Just like for the handcart pioneers, these are issues of life and death, and our rescue efforts have long-term, even eternal, consequences.

We all make our own choices. I'm not advocating for renouncing our first world lifestyle and heading out to a life of humanitarian service abroad--though I love and honor those who are called to that work. I'm posing the question, to myself as much as to anyone else: am I criticizing or am I rescuing? Am I saying "this man hath brought upon himself his misery" or am I rushing to the aid of a fellow traveler?

What rescue means and looks like is different for every single one of us. Rescue means inviting widows living alone to have Sunday dinner with your family. Rescue means writing out a check, even if it's a very small one, to an organization that supports efforts you believe in. Rescue means smiling at the harried mom in the checkout counter and making silly faces at her screaming baby so he'll stare at you instead. Rescue means listening to a suffering friend on the phone when you really needed an early night. Rescue means acknowledging and bearing witness to the images of death and violence that flood the news, instead of shutting our eyes and hearts. Rescue means taking a moment to say a prayer for the victims. Rescue means gathering up food for the food bank, even if all you can spare is two cans.
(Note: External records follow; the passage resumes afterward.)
DFT results

Ba2La2Se5 (Cmce); r2SCAN+rVV10; energy of formation -2.38 eV per atom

First-principles data

When the interface between Fe(110) and Sr-terminated SrHfO$_3$(101) is calculated with r2SCAN+rVV10 (remark: this method failed a lab check: a work of adhesion's change between two substrates), the reversible work per unit area to separate the interface into two free surfaces is 1.54 J m-2, the work of adhesion W$_{ad}$ (at most 2γ_metal) is 1.54 J m-2 and the contact angle is 117 degrees.
We ran r2SCAN+rVV10 on tetragonal LaOCl(001)/cubic Mg$_3$NF$_3$(100) and found that its work per unit area to separate the interface into two free surfaces is 0.568 J m-2, its shortest interfacial contact distance is 2.54 angstrom and its interfacial dipole is -0.339 eV.
When cubic ScSe(100)/cubic Rb$_2$Te(110) is calculated with r2SCAN+rVV10, the shortest interfacial contact distance is 3.04 angstrom and the interfacial dipole is 0.997 eV.
We ran DFT (r2SCAN) on corundum-type In2O3 in R-3c and found that its mean atomic volume is 12.8 Å3/atom. Experimentally, it has a volume of 12.61 Å³/atom (diffraction).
First-principles data

DFT (LDA) run on AlB3N4 (space group No. 186) (remark: doubtful: it includes the strain energy of another functional's geometry) finished: ΔE_mix vs. P63mc AlN and P63mc BN = 216.1 meV/atom
DFT (r2SCAN) run on Al2BN3 (space group Cmc21) (remark: doubtful: it includes the strain energy of another functional's geometry) finished: ΔE_mix vs. P63mc AlN and P63mc BN = 170.5 meV/atom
Computed values

Crystal, Case, Functional, Remark, Segregation energy from the same sort of site in bulk NiAl (negative if bound) (most stable site) [eV]
Σ3 (111)[11̄0] symmetric tilt grain boundary of CsCl-structured NiAl with substitutional S on Al sites, 1.76 solutes per nm² of boundary, r²SCAN, not checked against measurements, -0.96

First-principles data

Boltzmann equation in r²SCAN+U predicts that MnAl2O4 spinel (space group Fd-3m) (temperature: 100) has a mean relative phonon linewidth at 100 K (BTE, r2SCAN+U) of 0.10 %.
Boltzmann equation in r²SCAN+U predicts that Ni4(PO4)3 (space group I-42d) (temperature: 100, grain: 60) has a mean relative phonon linewidth at 100 K (BTE, r2SCAN+U) of 0.26 % and a coherence fraction κC/κL at 100 K (r2SCAN+U, BTE) of 0.73 %.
Simulation summary

When (cyclopentadienyl)tris(dimethylamido)hafnium adsorbed on a full inhibitor layer of bis(dimethylamino)dimethylsilane (bound by SiMe2(NMe2)2 + H* → SiC4H12N* + C2H7N; 2.1 per nm²) on amorphous SiO₂ with 4.1 OH per 100 Å² of surface (1.45 nm² cell) is calculated with transition-state theory on HSE06-D3(BJ)//r2SCAN+rVV10 (remark: not checked against measurements; one patch of a glass that a learned potential made; the slab has a lower form; with estimated vibrations), the Arrhenius activation energy of molecular desorption at 250 °C is 0.74 eV, the log10 k_des (k_des in s⁻¹) for desorption of the intact molecule at 150 °C is 10.2, the log10 k_des (k_des in s⁻¹) for desorption of the intact molecule at 250 °C is 11.9 and the log10 k_des (k_des in s⁻¹) for desorption of the intact molecule at 350 °C is 13.1.
When an O atom (bonded to 1 In, 1 Ga and 2 Zn; 3.81 Å from the defect) at interstitial H (charge +1; as a hydroxyl; nearest metals Ga at 2.5 Å, Zn at 2.5 Å, Zn at 2.7 Å, Ga at 2.8 Å and Ga at 3.0 Å) in amorphous form of InGaZnO₄ is calculated with LAK on r2SCAN geometries (remark: such values missed their lab check; a learned potential made the glass; includes a lasting rearrangement of the glass), the NQCC C_Q for ¹⁷O is 2.54 MHz.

DFT results

Crystal  Symmetry  Method  Net magnetic moment [μB per atom]  observed
EuIn2As2  P63/mmc  PBE+U  1.40  saturation moment per atom = 1.38 μB (single crystal, in a saturating field, 2 K, magnetization isotherm)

Computed values

Calculations on SrGaO2Cl (C2/m) with DFT (r2SCAN) yield an electron occupation of the 4s subshell per gallium atom of 0.5, a band center ε_4s − E_VBM of occupied Ga states of -4.93 eV, an electron occupation of the 4p subshell per gallium atom of 0.7, a band center ε_4p − E_VBM of occupied Ga states of -2.83 eV, an electron occupation of the 2p subshell per oxygen atom of 5.1 and a band center ε_2p − E_VBM of occupied O states of -1.73 eV. With r2SCAN+rVV10, we obtain for Rb3YU2Te6 (C2/m) an electron occupation of the 4p subshell per rubidium atom of 6.0, a band center ε_4p − E_VBM of occupied Rb states of -12.27 eV, an electron occupation of the 4d subshell per yttrium atom of 1.8, an electron occupation of the 6d subshell per uranium atom of 2.0, an electron occupation of the 5f subshell per uranium atom of 3.2 and a band center ε_5f − E_VBM of occupied U states of -0.20 eV. Calculations on Hf2As2TeS (Imm2) with DFT (r2SCAN) yield an electron occupation of the 5d subshell per hafnium atom of 3.0, an electron occupation of the 4s subshell per arsenic atom of 1.6, an arsenic 4s band centre (filled states only, Fermi level at zero) of -10.90 eV, an electron occupation of the 4p subshell per arsenic atom of 3.5, an arsenic 4p band centre (filled states only, Fermi level at zero) of -3.05 eV and an electron occupation of the 5s subshell per tellurium atom of 1.7. Calculations on Cr3NiN (P21/m) with DFT (r2SCAN) yield an electron occupation of the 3d subshell per chromium atom of 4.9, a chromium 3d band centre (filled states only, Fermi level at zero) of -2.23 eV, an electron occupation of the 3d subshell per nickel atom of 8.8, a nickel 3d band centre (filled states only, Fermi level at zero) of -2.18 eV, an electron occupation of the 2p subshell per nitrogen atom of 4.2 and a nitrogen 2p band centre (filled states only, Fermi level at zero) of -5.63 eV. Calculations on Co2FeRhSe6 (R3) with DFT (r2SCAN) yield an electron occupation of the 4p subshell per selenium atom of 4.4 and a selenium 4p band centre (filled states only, Fermi level at zero) of -3.97 eV. Calculations on Bi2Po2Se (R-3m) with r2SCAN+rVV10 yield an electron occupation of the 6s subshell per bismuth atom of 2.0, a band center ε_6s − E_VBM of occupied Bi states of -10.72 eV, an electron occupation of the 6p subshell per bismuth atom of 2.6, an electron occupation of the 6p subshell per polonium atom of 4.2, a band center ε_6p − E_VBM of occupied Po states of -2.24 eV and an electron occupation of the 4p subshell per selenium atom of 4.6. With DFT (r2SCAN), we obtain for YMo2Ga4 (I4/mmm) an electron occupation of the 4d subshell per yttrium atom of 2.2, an yttrium 4d band centre (filled states only, Fermi level at zero) of -2.85 eV, an electron occupation of the 4d subshell per molybdenum atom of 5.4, a molybdenum 4d band centre (filled states only, Fermi level at zero) of -2.43 eV, an electron occupation of the 4s subshell per gallium atom of 1.0 and a gallium 4s band centre (filled states only, Fermi level at zero) of -7.46 eV. Calculations on Pb3CdF8 (Pm-3m) with DFT (r2SCAN) yield an electron occupation of the 2p subshell per fluorine atom of 5.7 and a band center ε_2p − E_VBM of occupied F states of -2.65 eV. Calculations on Sc2HfNi4Ge4 (Immm) with DFT (r2SCAN) yield an electron occupation of the 3d subshell per scandium atom of 1.9, a scandium 3d band centre (filled states only, Fermi level at zero) of -2.32 eV, an electron occupation of the 5d subshell per hafnium atom of 3.1, a hafnium 5d band centre (filled states only, Fermi level at zero) of -2.63 eV, an electron occupation of the 3d subshell per nickel atom of 8.9 and a nickel 3d band centre (filled states only, Fermi level at zero) of -2.11 eV. Calculations on RbCdPuS3 (P21/m) with r2SCAN+rVV10 yield an electron occupation of the 4p subshell per rubidium atom of 6.0, a band center ε_4p − E_VBM of occupied Rb states of -11.57 eV, an electron occupation of the 4d subshell per cadmium atom of 10, a band center ε_4d − E_VBM of occupied Cd states of -9.46 eV, an electron occupation of the 6d subshell per plutonium atom of 2.1 and an electron occupation of the 5f subshell per plutonium atom of 5.3. With DFT (r2SCAN), we obtain for CuNi3Se6 (R3) an electron occupation of the 3d subshell per copper atom of 9.6, a copper 3d band centre (filled states only, Fermi level at zero) of -3.12 eV, an electron occupation of the 3d subshell per nickel atom of 8.6, a nickel 3d band centre (filled states only, Fermi level at zero) of -2.48 eV, an electron occupation of the 4p subshell per selenium atom of 4.4 and a selenium 4p band centre (filled states only, Fermi level at zero) of -3.74 eV. Calculations on Tl2HfBr2Cl4 (C2/m) with r2SCAN+rVV10 yield an electron occupation of the 6s subshell per thallium atom of 2.0, a band center ε_6s − E_VBM of occupied Tl states of -2.95 eV, an electron occupation of the 6p subshell per thallium atom of 0.7, an electron occupation of the 5d subshell per hafnium atom of 2.4, an electron occupation of the 4p subshell per bromine atom of 5.3 and a band center ε_4p − E_VBM of occupied Br states of -1.29 eV. Calculations on Hf5ZnSb3 (P63/mcm) with DFT (r2SCAN) yield an electron occupation of the 5d subshell per hafnium atom of 3.4, a hafnium 5d band centre (filled states only, Fermi level at zero) of -2.38 eV, an electron occupation of the 3d subshell per zinc atom of 9.9, a zinc 3d band centre (filled states only, Fermi level at zero) of -7.60 eV, an electron occupation of the 5s subshell per antimony atom of 1.4 and an antimony 5s band centre (filled states only, Fermi level at zero) of -10.74 eV. With DFT (r2SCAN), we obtain for VMnAs2 (P-3m1) an electron occupation of the 4p subshell per arsenic atom of 3.9 and an arsenic 4p band centre (filled states only, Fermi level at zero) of -3.74 eV. Calculations on Mg3Zn7Ga2 (R-3m) with DFT (r2SCAN) yield an electron occupation of the 3d subshell per zinc atom of 10, a zinc 3d band centre (filled states only, Fermi level at zero) of -8.10 eV, an electron occupation of the 4s subshell per gallium atom of 1.5, a gallium 4s band centre (filled states only, Fermi level at zero) of -6.75 eV, an electron occupation of the 4p subshell per gallium atom of 3.2 and a gallium 4p band centre (filled states only, Fermi level at zero) of -4.12 eV. With r2SCAN+rVV10, we obtain for La3IrSe2 (Fddd) an electron occupation of the 4p subshell per selenium atom of 4.5 and a selenium 4p band centre (filled states only, Fermi level at zero) of -3.88 eV. With DFT (r2SCAN), we obtain for SrZnGaGe2 (I-4m2) an electron occupation of the 3d subshell per zinc atom of 10, a zinc 3d band centre (filled states only, Fermi level at zero) of -7.94 eV, an electron occupation of the 4s subshell per gallium atom of 1.3, a gallium 4s band centre (filled states only, Fermi level at zero) of -6.59 eV, an electron occupation of the 4p subshell per gallium atom of 2.2 and a gallium 4p band centre (filled states only, Fermi level at zero) of -4.49 eV. With DFT (r2SCAN), we obtain for Eu2Fe2Ge2C (C2/m) an electron occupation of the 5d subshell per europium atom of 1.8, an electron occupation of the 4f subshell per europium atom of 6.7, a europium 4f band centre (filled states only, Fermi level at zero) of -0.35 eV, an electron occupation of the 3d subshell per iron atom of 6.7, an iron 3d band centre (filled states only, Fermi level at zero) of -2.64 eV and an electron occupation of the 4s subshell per germanium atom of 1.4. With DFT (r2SCAN), we obtain for InIrO4 (I41md) an electron occupation of the 5s subshell per indium atom of 0.5, an indium 5s band centre (filled states only, Fermi level at zero) of -5.81 eV, an electron occupation of the 5p subshell per indium atom of 0.6, an indium 5p band centre (filled states only, Fermi level at zero) of -4.57 eV, an electron occupation of the 5d subshell per iridium atom of 6.4 and an iridium 5d band centre (filled states only, Fermi level at zero) of -4.13 eV. Calculations on RbNdMo2O8 (Pbcn) with DFT (r2SCAN) yield an electron occupation of the 4p subshell per rubidium atom of 6.0, a band center ε_4p − E_VBM of occupied Rb states of -8.01 eV, an electron occupation of the 5d subshell per neodymium atom of 1.1, a band center ε_5d − E_VBM of occupied Nd states of -2.73 eV, an electron occupation of the 4d subshell per molybdenum atom of 3.4 and a band center ε_4d − E_VBM of occupied Mo states of -3.59 eV. With DFT (r2SCAN), we obtain for Ti5Mn4Ag (P4/mmm) an electron occupation of the 3d subshell per titanium atom of 2.9, a titanium 3d band centre (filled states only, Fermi level at zero) of -1.75 eV, an electron occupation of the 3d subshell per manganese atom of 6.0, a manganese 3d band centre (filled states only, Fermi level at zero) of -1.76 eV, an electron occupation of the 4d subshell per silver atom of 9.8 and a silver 4d band centre (filled states only, Fermi level at zero) of -5.40 eV. With DFT (r2SCAN), we obtain for BiHP4O12 (P-1) an electron occupation of the 6s subshell per bismuth atom of 1.9, a band center ε_6s − E_VBM of occupied Bi states of -7.11 eV, an electron occupation of the 6p subshell per bismuth atom of 1.1, a band center ε_6p − E_VBM of occupied Bi states of -4.70 eV, an electron occupation of the 1s subshell per hydrogen atom of 0.4 and a band center ε_1s − E_VBM of occupied H states of -7.84 eV. Calculations on Ca2Ir2Zn3Sn (Cm) with DFT (r2SCAN) yield an electron occupation of the 5p subshell per tin atom of 3.2 and a tin 5p band centre (filled states only, Fermi level at zero) of -3.27 eV. With DFT (r2SCAN), we obtain for Nd3GaO6 (Cmc21) an electron occupation of the 5d subshell per neodymium atom of 1.2, a band center ε_5d − E_VBM of occupied Nd states of -2.05 eV, an electron occupation of the 4s subshell per gallium atom of 0.6, a band center ε_4s − E_VBM of occupied Ga states of -5.14 eV, an electron occupation of the 4p subshell per gallium atom of 0.8 and a band center ε_4p − E_VBM of occupied Ga states of -2.80 eV.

Rescue means refraining from making snide comments about lazy people on welfare because you don't know if the people who hear you might be struggling to stay off the streets, and desperately need to validated for their efforts to keep their family fed and housed in spite of repeated job losses and illness and cycles of poverty. Rescue means inviting the weird kid to sit next to you on the bus. Rescue means forgiving your friend for mean things she said on the playground when she was trying hard to look cool. Rescue means listening to your daughter read her book report aloud one-more-fricking-time-even-though-your-head-might-explode, because she's worried that her teacher won't understand it and needs to be assured that it makes sense.

Only God can direct where your rescue efforts are most needed. Once you know, though, nothing else matters. The lovely thing about Godly, passionate rescue is the criticizers on the sidelines become nothing. You can't hear the shouting voices of the naysayers when you are battling the fierce winds to reach a suffering soul.

Really, I suppose this post is an invitation. Come, join me in the trenches. We have so much work to do.

1 comment:

Jen said...

I'm loving this post! It expresses so much how I've been feeling lately, that I need to be helping more people more of the time. I hope I can figure out how to make it happen.